Not sure if such sigma-algebra exists

Answer 1

No. Let us suppose, for the sake of contradiction, that there was such a sigma algebra enumerated using the bijection h: n -> h(n)

Since sigma algebras, by definition, are closed under complementation and the taking of countable unions, and hence the taking of countable intersections, each of the sets j(s),

where : s is a unending sequence of 0s and 1s
and j(s) is the intersection of the sets h(s,n)
for n = 1 to infinity, where

h(s,n) = h(n) if the n-th element of the
sequence s is 1, and the complement
~h(n) otherwise

will be a member of our sigma algebra. By construction, the j(s)'s will be mutually disjoint, and every element of the sigma algebra will be a union of j(s)'s.
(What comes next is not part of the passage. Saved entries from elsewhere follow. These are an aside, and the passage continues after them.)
{"compound": "amorphous tungsten-hydrogen (98 at.% W and 2 at.% H, mass density 2.406 g cm⁻³)", "method": "ML-r2SCAN+rVV10", "remark": "a learned potential made the glass", "formation energy [eV/atom]": 0.6}
{"compound": "a-Si16.3La9.7Ta8.6O58.9N6.5", "method": "ML-r²SCAN", "remark": "a learned potential made the glass", "formation energy [eV/atom]": -3.0}
{"compound": "Mg4C5S7N6Cl8", "space_group": "Cm", "method": "ML-r2SCAN+rVV10", "formation energy [eV/atom]": -0.7}
{"compound": "Cs2Pa2PuS6", "space_group": "C2/m", "method": "ML-r2SCAN+rVV10", "estimated band gap [eV]": 0.0}
{"compound": "Y5AlZn5Ag7", "space_group": "C2/m", "method": "ML-r²SCAN", "plasma frequency [eV]": 3.7}
{"compound": "Fe6CoPt7N18", "space_group": "Fmm2", "method": "ML-HSE", "estimated band gap [eV]": 0.0}
{"compound": "TlAgCa2Cl6", "space_group": "R3", "system": "(01-15) face, from the bulk band edges", "method": "ML-HSE", "ionization potential [eV]": 7.3}
{"compound": "Ba4N2H", "space_group": "P2/m", "method": "ML-r2SCAN+rVV10", "shear modulus [GPa]": 9}
{"compound": "Ag2CdSnSe2S2", "space_group": "Fmm2", "system": "Al_{Sn} defect", "method": "ML-r2SCAN+rVV10 with HSE06 band edges", "remark": "further charges may be stable", "transition level above valence band (0/-1) [eV]": 0.0}
{"compound": "Hf3Ni3Sb4", "space_group": "P-6", "method": "ML-r2SCAN and r2SCAN+rVV10", "static dielectric constant": 35}
{"compound": "Sc3ZnN", "space_group": "Pm-3m", "system": "interchange of one Sc atom and one Zn atom, charge: 0", "method": "ML-r²SCAN", "energy to exchange two nearby atoms [eV]": 4.5}
{"compound": "film of largely disordered CaTi on amorphous HfO2", "method": "ML-r²SCAN", "remark": "a learned potential made the glass; this method failed a lab check", "effective work function [eV]": 3.3}
{"compound": "Hf4ScMoN10", "space_group": "I4/m", "system": "N diffusion via vacancies, path: the easiest", "method": "ML-r2SCAN on a learned potential's paths", "migration barrier [eV]": 1.2}
{"compound": "Zn13Al3", "space_group": "P2/m", "method": "ML-r²SCAN", "resistivity at 300 K [μΩ cm]": 8}
{"compound": "K3NpSe4", "space_group": "Cmmm", "method": "ML-r2SCAN+rVV10", "hole mass [m_e]": 4}
{"compound": "Bi2Te2O5(TeO3)2", "space_group": "P21/c", "system": "C_{Bi} defect, at the allowed chemical potentials that minimize its formation energy", "method": "ML-r2SCAN with HSE06 band edges", "remark": "further charges may be stable", "formation energy with Fermi level in mid gap [eV]": 2.4}
{"compound": "Ba7H12I2", "space_group": "P-6", "method": "ML-r²SCAN", "hole mass [m_e]": 3.1}
{"compound": "Sc6RhIn5", "space_group": "Cmmm", "method": "ML-r²SCAN", "resistivity at 300 K [μΩ cm]": 51}
{"compound": "calcium metavanadate", "space_group": "C2/m", "system": "La_{Ca} defect, at the allowed chemical potentials that minimize its formation energy", "method": "ML-r2SCAN with HSE06 band edges", "remark": "further charges may be stable", "formation energy with Fermi level in mid gap [eV]": -0.2}
{"compound": "cobalt-zirconium-tantalum metallic glass (83 at.% Co, 12 at.% Zr and 5 at.% Ta)", "method": "ML-r²SCAN", "remark": "a learned potential made the glass; the modulus is about 15% above a fully relaxed glass's", "Young's modulus [GPa]": 147}
{"compound": "gallium antimonate", "space_group": "C2/m", "system": "(20-1) face", "method": "ML-r2SCAN+U+rVV10", "ionization potential [eV]": 8.1}
{"compound": "amorphous SiO2/HfO2 with a mixed-oxide dipole layer (75% Ce, 25% Be)", "method": "ML-r²SCAN", "remark": "a learned potential made the glass; this method failed a lab check; the HfO2 is largely crystalline", "threshold shift [V]": -0.42}
{"compound": "H34C28N8O9", "space_group": "C2/m", "method": "ML-r2SCAN+rVV10", "hole mass [m_e]": 11}
{"compound": "Fm-3m LiCl(100) on P4/nmm BaHCl(001)", "method": "ML-r2SCAN+rVV10", "remark": "this method failed a lab check", "work of separation [J/m²]": 0.3}
{"compound": "GaTe monolayer on an As (01-12) electrode", "method": "ML-r2SCAN+rVV10 with HSE06 band edges", "remark": "this method failed a lab check", "electron barrier [eV]": 0.8}
{"compound": "Ba2AlO3Br", "space_group": "P-1", "method": "ML-r²SCAN", "shear modulus [GPa]": 22}
{"compound": "Sr3SeS6", "space_group": "R-3", "method": "ML-r²SCAN", "hole mass [m_e]": 2.5}
{"compound": "YSb2O4Cl", "space_group": "P4212", "method": "ML-r²SCAN", "static dielectric constant": 21}
{"compound": "CaLaMgZn3Ir4", "space_group": "R-3m", "method": "ML-r²SCAN", "formation energy [eV/atom]": -0.5}
{"compound": "GaP0.875As0.125/AlP0.5As0.5 interface, strained to GaAs (001)", "method": "ML-HSE06+SOC", "remark": "this method failed a lab check", "hole barrier from the first layer into the second [eV]": 0.5}
{"compound": "Sr4Li2O5", "space_group": "C2/m", "system": "(001) face", "method": "ML-r²SCAN", "surface energy [J/m2]": 0.7}
{"compound": "amorphous germanium-silicon-tellurium (28 at.% Ge, 24 at.% Si and 48 at.% Te)", "method": "an ML model of a learned potential", "density [g/cm³]": 4.7}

We know that infinitely many j(s)'s have to be non-null, because otherwise our sigma algebra, being the collection of the unions taken from a finite collection of sets will, itself, be finite, contrary to assumption. But if this is the case, since every infinite set includes a countably infinite subset, we can find a sequence

k1, k2, k3 , ...

where kn is the n-th j(s) enumerated in that sequence. Thus, if for any series of 0s and zeroes t, we define k(t) to be the union of the sets k(t,n), where

k(t,n) = kn if t(n) = 1
k(t,n)= the null set if t(n) = 0

We'll get a one-to-one mapping of those series into the sigma algebra. But this is impossible, because the set of all such sequences, courtesy of Cantor's diagonal argument, can be seen to be noncountable.

Answer 2

"It is easy to construct a sequence {A_n} of members of the sigma-algebra such that each A_n contains, but is not equal to, A_{n+1}. The key point is that, if A_n is a member of the sigma-algebra that contains infinitely many other members of the sigma-algebra, and B is any member (other than A_n or the empty set) contained in A, then B or A_n \ B (or both) contains
infinitely many members of the sigma-algebra. So you take A_{n+1} to be either B or A_n \ B.

Now B_n = A_n \ A_{n+1} form a sequence of mutually disjoint members of the sigma-algebra. For each set of positive integers, the union of B_n for n in the set is a member of the sigma-algebra, and these are all distinct."